Could you please review it once ? This is the commit patch -
simba611/simde@384831a
Evan Nemerson
@nemequ
@simba611, you can just file a PR to get it reviewed; it's easier to comment on the code that way. What you have looks mostly right, though you should be using float instead of int32_t in the tests. Using integers instead of floats is really only for bitwise operations since they regularly create NaNs, but likely will not have exactly the same bit pattern as SIMDE_MATH_NAN / SIMDE_MATH_NANF, so there isn't a good way to recreate the exact bit pattern without using integer types instead. Also, instead of choosing a couple fixed values for the immediate mode parameters, you can use the SIMDE_CONSTIFY_* macros in the tests. For an example, see https://github.com/simd-everywhere/simde/blob/854f91319dacd1d91c5990c0334ff774eaf5c6b4/test/x86/xop.c#L7011
Evan Nemerson
@nemequ
The CONSTIFY stuff is newer than a lot of the tests, especially the x86 ones (which are generally the oldest), so a lot of tests don't use them, but newer tests should. They are pretty straightforward, see simde-constify.h. Basically, they create a switch which chooses a constant value based on a non-constant one. So for simde_mm512_insertf32x8 the imm8 parameter should be one of two possible values (0 or 1), so SIMDE_CONSTIFY_2_ would be appropriate.
simba611
@simba611
Thanks. Will correct that.
Evan Nemerson
@nemequ
I just pushed a wip/sve branch for SVE support if anyone wants to play around a bit.
Evan Nemerson
@nemequ
It's a pretty early prototype, but it works on gcc 10.
Bolarinwa Saheed Olayemi
@refactormyself
Hi, SIMDe community is there a publicly hosted docker image. I don't have disk space to build the docker image. I have tried several ways except for the cloud
Evan Nemerson
@nemequ
There isn't, no, but it's pretty easy to go from a basic image to something which will build SIMDe; our requirements are pretty light (basically, a C compiler). The docker image is just large because we install lots of emulators and compilers, but if you just want to target one or two architectures you really just need meson, git, and either gcc or clang.

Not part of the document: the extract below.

Computed values

We ran ωB97M-V//r2SCAN+rVV10 with a CCSD(T) cluster correction on the reaction N-H* + IMe → N* and (IMe·H)* (IMe = 1,3-dimethylimidazol-2-ylidene) on amorphous Si3N4 surface with 4.3 NH2 nm⁻² and 4.3 NH nm⁻² (1.16 nm² periodic slab model) (remark: r2SCAN+rVV10 missed its lab check on barriers; its edge-sharing tetrahedra may be unusually reactive; one patch of a glass that a learned potential made; the slab has a lower form) and found that its transition-state energy (relative to the separated reactants) is -0.41 eV. When the proton dissociation step [Ni(OH)(H2O)5]^2+ <=> [Ni(OH)2(H2O)4]^+ + H^+ in water is calculated with r2SCAN-D4/SMD//B3LYP-D4 with no outer waters and a literature proton hydration energy (remark: the same calculation in ωB97M-V/SMD missed its lab check; the method's mean absolute error on like measurements is 4.0 log units; a ligand is largely a radical, so the oxidation state is only formal), the pKa at 25 °C is -2.9. When the V_Al–B_Al complex in AlN (charge 0, spin 3/2, about C1 symmetry, nucleus: Al with 4 N at 1.87 to 1.93 Å, 1.93 Å from the atom with the most spin) is calculated with DD-PBE0 on HSE06 geometries (remark: the isotropic part lacks core polarization), the isotropic ²⁷Al hyperfine coupling a is -8.86 MHz and the axial ²⁷Al hyperfine coupling b (A∥ = a + 2b) is 0.21 MHz. When C49 HfSi2 (Cmcm) is calculated with r2SCAN + Boltzmann transport (remark: this method missed its lab check), the phonon-limited resistivity at 673 K (along a) is 35.0 μΩ cm, the phonon-limited resistivity at 673 K (along b) is 91.0 μΩ cm, the phonon-limited resistivity at 673 K (along c) is 28.9 μΩ cm and the phonon-limited resistivity at 673 K (averaged over directions) is 40.4 μΩ cm. When the gas-phase reaction Sc(NEtMe)3 → ScH(NEtMe)2 + MeN=CHMe is calculated with PBE0-D3(BJ), the magnitude of the transition state's imaginary frequency is 258 cm-1, the C-H distance in the transition state (breaking bond) is 2.137 Å, the Sc-N distance in the transition state (breaking bond) is 2.227 Å and the Sc-H distance in the transition state (forming bond) is 1.928 Å. When a Ga atom (bonded to 4 O at 1.83 to 1.89 Å) in a-InGaZnO4 (sample 6, generated by quenching, no defect introduced) is calculated with r2SCAN meta-GGA (remark: such values missed their lab check; a learned potential made the glass), the quadrupole coupling C_Q of ⁷¹Ga is 15.8 MHz and the field-gradient asymmetry η is 0.19. We ran r2SCAN+rVV10 on the band of the antisymmetric deformation of CH3 bonded to C (4 modes per cell) at the reacting site after the step O-H* + Hf(MeCp)2Me(OMe) → O-Hf(MeCp)2(OMe)* + CH4 on (101)-oriented alpha-cristobalite SiO2 with 4.9 Q3 Si-OH surface sites per nm² (slab model with a cell area of 1.6 nm²) (remark: such values missed their lab check in r2SCAN+rVV10; the product may have lower forms) and found that its harmonic wavenumber (intensity-weighted mean) is 1477 cm-1 and its harmonic wavenumber with D in place of H is 1056 cm-1. We ran rev-vdW-DF2 on a 2-atom Ni cluster on CH3-terminated Si(111), with one CH3 per top-layer Si atom (putative global minimum, unreacted with the surface) (remark: the same calculation in r2SCAN+rVV10 missed its lab check; may include a change of the surface itself; an atom lies within the surface) and found that its energy per atom relative to the bulk metal is 1.51 eV. We ran ωB97M-V//ωB97X-D3(BJ) on gaseous BH3(thf) (name: trihydrido(tetrahydrofuran)boron) (remark: not checked against measurements; the ion is at best metastable; a dipole-bound anion wouldn't show in this basis) and found that its adiabatic electron affinity (the anion is in loosely held pieces) is -0.53 eV. When the aqueous cleavage of the Si-N bond of Si(NHSiH3)(NH2)2-NHSiH3 (a cluster model of silicon nitride) by HF2⁻ (3 further explicit waters, etchant at 1 mol/L, associative path) is calculated with LC-ωPBE-D3(BJ)/SMD//B3LYP-D4 (remark: this method missed its lab check), the Gibbs energy of the fourth intermediate relative to the separated reactants (adduct, 25 °C) is 14.2 kJ/mol, the Gibbs energy of the fifth intermediate relative to the separated reactants (adduct, 25 °C) is 13.2 kJ/mol, the Gibbs energy of the fourth transition state relative to the separated reactants (Si-N breaks, 25 °C) is 22.2 kJ/mol and the Gibbs energy of the product complex relative to the separated reactants (25 °C) is -20.0 kJ/mol. We ran PBE0-D3(BJ) on the gas-phase reaction Ta2F10 → 2 TaF5 (remark: not checked against measurements) and found that its dissociation enthalpy at 298 K is 86.3 kJ/mol and its reaction entropy at 298 K and 1 bar is 176 J/(mol K). When rhombohedral Au5Sn (#155) (cell and coordinates from the r²SCAN meta-GGA) is calculated with HSE06 hybrid DFT, the ballistic conductance per area (across the (0001) plane) is 0.471 ×10¹⁵ S/m², the ballistic conductance per area (across the (10-10) plane) is 0.640 ×10¹⁵ S/m², the ballistic conductance per area (across the (11-20) plane) is 0.635 ×10¹⁵ S/m² and the ballistic conductance per area (across the (10-11) plane) is 0.617 ×10¹⁵ S/m². We ran ωB97M-V//ωB97X-D3(BJ) on the gas-phase ion-pair formation e⁻ + ZnEt2(AsH3) → ZnEt(AsH3)⁺ + C2H5⁻ + e⁻ (remark: not checked against measurements) and found that its thermochemical threshold energy at 0 K is 8.51 eV. When the gas-phase oxidative addition of NH3 to Pt(CH2CHCH2)2 to form PtH(CH2CHCH2)2(NH2) is calculated with PW6B95-D3(BJ)//ωB97X-D3(BJ) (remark: the same calculation in ωB97M-V missed its lab check on transition metals' reaction enthalpies), the reaction enthalpy at 298 K is 135.3 kJ/mol. When self-trapped holes (a peroxide at charge +2) in amorphous In-Ga-Zn oxide (In:Ga:Zn = 3:2:1) (on atoms within a few Å of an O site at the top of the valence band, originally bonded to Zn at 1.89 Å, Zn at 1.95 Å, In at 2.00 Å) is calculated with HSE06 hybrid DFT (remark: a learned potential made the glass; not checked against measurements, and a related check on crystals missed; a single hole may be bound too weakly; one site in one model; a lower form of another sort isn't counted), the effective correlation energy U is -0.92 eV. When an O atom (bonded to 3 In and 1 Ga; 2.86 Å from the defect) at an O vacancy holding one H (charge -1; as H on metal; the missing O was bonded to 3 Ga; nearest metals In at 1.6 Å, Zn at 1.7 Å, In at 2.6 Å, Ga at 2.7 Å and Zn at 3.9 Å) in amorphous oxide with a metal composition of In:Ga:Zn = 1:2:1 is calculated with LAK on r2SCAN geometries (remark: such values missed their lab check; a learned potential made the glass; metals trap two of the electrons, and in HSE06 such forms are almost never as stable as charge +1; the sign means little, as η is near 1), the quadrupole coupling C_Q of ¹⁷O is 2.34 MHz.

@refactormyself, if you start with a basic debian or ubuntu image, I think apt-get install meson git gcc g++ will get you everything you need without wasting a ton of space. Or, if you just want to use SIMDe in your code you don't really need anything additional; just put a copy of simde in your source directory and include the header(s) you want, no build system necessary.
Milot Mirdita
@milot-mirdita
Also https://github.com/simd-everywhere/simde-no-tests is really neat to include as a git subtree/submodule. Makes everything super easy.
Evan Nemerson
@nemequ
I finally merged the beginning of an SVE implementation. Only a few functions so far, but at least the scaffolding is in place if anyone wants to have a go at implementing some functions.
3 replies
Milot Mirdita
@milot-mirdita
The x86, arm and wasm (to a lesser extent) folders are each getting quite large. Maybe they should also have repos like simde-no-tests? (Or I should switch to the amalgamated builds).
Evan Nemerson
@nemequ
Hm, I guess we could add simde-no-tests-* repos for all the different ISAs if you want. It's not really any extra effort, just a bit of time to set up.
Evan Nemerson
@nemequ
Maybe simde-no-tests-{x86,neon,sve,wasm} (or just simde-{x86,neon,sve,wasm}), in addition to simde-no-tests.